Context
InboxPro, an email productivity app, wants to launch Smart Compose, a feature that suggests the rest of a sentence while a user writes an email. Product leadership wants a rigorous online experiment before rollout.
Hypothesis Seed
The team believes Smart Compose will reduce email drafting friction, leading to more sent emails per active user and faster compose completion. However, there is risk that low-quality suggestions could frustrate users, increase undo/delete behavior, or reduce reply quality.
Constraints
- Eligible traffic: 120,000 daily active compose users/day
- Only 60% of DAU are eligible because the feature is available only in English on mobile and desktop
- Maximum experiment duration: 14 days
- Randomization must be stable for the same user across sessions
- False positives are costly because poor suggestions could damage trust and retention; false negatives are acceptable if the feature can be iterated and re-tested next month
- Engineering asks for a clear ship/no-ship decision by the end of the 14-day window
Deliverables
- Define the experiment hypothesis, the primary metric, and 2-4 guardrail metrics. Be explicit about the metric formula, unit of analysis, baseline, and minimum detectable effect (MDE).

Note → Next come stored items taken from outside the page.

Calculated properties

At the MACE-MPA-0 (machine-learned potential) level, ordered Ga0.5Al0.5As in R3m, no. 160 (under biaxial strain of -2.4% in the (0001) plane) shows a strain energy per atom of 13.93 meV per atom and an average of the two in-plane principal stresses (tension taken as positive) of -4.069 GPa.

At the SevenNet-l3i5 (machine-learned potential) level, NbFeSb half-Heusler shows a formation energy from the elements of -0.34 eV/atom.

At the GGA-PBEsol level, TiSi2C3 in P63mc, no. 186 (remark: doubtful) shows a static dielectric constant ε0 of 16.8.

According to GGA-PBEsol, BiScO3 in P4mm (at 8 GPa) has an a-axis length of 3.794 Å, a unit-cell edge length c of 4.557 Å, a density of 7.644 g/cm³, a mean nearest-neighbour distance of 2.036 Å, a shortest Sc nearest-neighbour distance of 1.925 Å and a longest Sc–X distance (X = first-shell neighbor) of 2.010 Å.

At the revTPSS level, Rb2CdSe2O6 in R-3m, no. 166 shows a formation energy from the elements of -1.26 eV/atom.

At the GGA-PBEsol level, LaNi3Pb2 in P6/mmm, no. 191 (under 4.5 GPa pressure) shows a N(E) within ~0.2 eV of EF of 1.077 states/eV per atom.

According to r²SCAN, CoPtNi2Si4 in Pm, no. 6 has a N(E) within ~0.2 eV of EF of 0.268 states/eV per atom.

In the lab, BaZrO3 (Pm-3m) at ambient pressure shows a volume of 14.73 Å³/atom (diffraction). According to GGA-PBE, cubic BaZrO3 in Pm-3m (at 4 GPa) has a mean atomic volume of 14.7 Å³/atom.

According to PW91, Ni2CuAl3 in Pm, no. 6 (under biaxial strain of +1.5% in the (100) plane) has a N(E) within ~0.2 eV of EF of 0.404 states/eV per atom.

According to r²SCAN, Zn3Sn in I4/mmm has a mean atomic volume of 17.7 Å³/atom.

Experimentally, SiC (cubic, beta, F-43m) has a formation enthalpy of -65.3 kJ/mol (298.15 K). According to GGA-PBEsol, SiC in R3m has a formation energy from the elements of -0.10 eV/atom.

According to GGA-PBE, ordered Ga0.25Sc0.75N in P-43m, no. 215 has a Voigt–Reuss–Hill shear modulus of 47.18 GPa, a VRH Young's modulus of 127.5 GPa, an elastic stiffness constant C11 of 178.2 GPa, an elastic stiffness constant C12 of 125.6 GPa and an elastic stiffness constant C44 of 69.77 GPa.

At the r2SCAN+D3(BJ) level, a sheet of Sb2SSeI2 (-1.5% biaxial strain in its plane) (remark: doubtful) shows an electron effective mass of 0.56 mₑ.

At the r2SCAN+D3(BJ) level, NbMo3Se8 in Pmm2, no. 25 (under uniaxial strain of +1.5% in the [001] direction) shows a mean atomic volume of 20.9 Å³/atom.

At the GGA-PBEsol level, In2GaN3 in Pm, no. 6 (under uniaxial strain of -1.2% in the [010] direction) shows an a-axis length of 5.956 Å, a length of lattice vector b of 3.358 Å, a unit-cell edge length c of 8.382 Å, a density of 6.764 g/cm³, a mean nearest-neighbour distance of 2.032 Å and a shortest Ga nearest-neighbour distance of 1.957 Å.

According to GGA-PBEsol, Hg2TiSe4 in I-4, no. 82 has a mean atomic volume of 26.6 Å³/atom.

At the r²SCAN level, ordered Cd0.5Zn0.5S0.5Se0.5 in Pmm2, no. 25 (under biaxial strain of +1.5% in the (100) plane) shows a strain energy per atom of 3.715 meV per atom and an average of the two in-plane principal stresses (tension taken as positive) of 1.648 GPa.

At the SevenNet-0 (machine-learned potential) level, PbGe5C2 in P3m1, no. 156 (under 4 GPa pressure) shows a mean atomic volume of 17.2 Å³/atom.

At the HSE06@PBE level, a two-dimensional crystal of In3Al2GaSe6 (+2.25% uniaxial strain along the shortest lattice vector, other dimensions fixed) shows a calculated direct band gap of 2.263 eV.

At the PBE+D3(BJ) level, Zr2CS2 in I4/mmm shows a lowest q = 0 optical phonon frequency ν_opt (minus sign if imaginary) of 70.94 cm^-1.

According to MACE-MPA-0 (machine-learned potential), ordered Co2Ti0.5Zr0.5Si2 in C2/m, no. 12 has a lowest q = 0 optical phonon frequency ν_opt (minus sign if imaginary) of 108.7 cm^-1.

According to GGA-PBE, LaLuAl2O6 in P-3m1 has an electron effective mass of 0.39 mₑ.

According to GFN1-xTB (tight binding), ordered InP0.75As0.25 in R-3m, no. 166 has a K0 of 97 GPa.

According to GGA-PBEsol, NbTi3C4 in Pmmm, no. 47 has a longest Ti–X distance (X = first-shell neighbor) of 2.184 Å.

- Calculate the required sample size per arm using explicit assumptions for alpha, power, baseline rate/variance, and MDE. Translate that into expected runtime given the available traffic.
- Choose the unit of randomization and justify it. Explain whether the analysis unit should match the randomization unit and how you would handle any mismatch.
- Pre-register the analysis plan: statistical test, peeking policy, treatment of secondary metrics, and how you will check for sample ratio mismatch.
- State a professional decision rule for ship / don’t ship / iterate that respects guardrails, and discuss key pitfalls such as novelty effects, interference across users, and SUTVA violations.
Assume the current baseline send-through rate per compose session is 0.38, and Smart Compose is expected to improve it by roughly 2% relative if it works. Also assume each eligible user starts 1.8 compose sessions/day on average.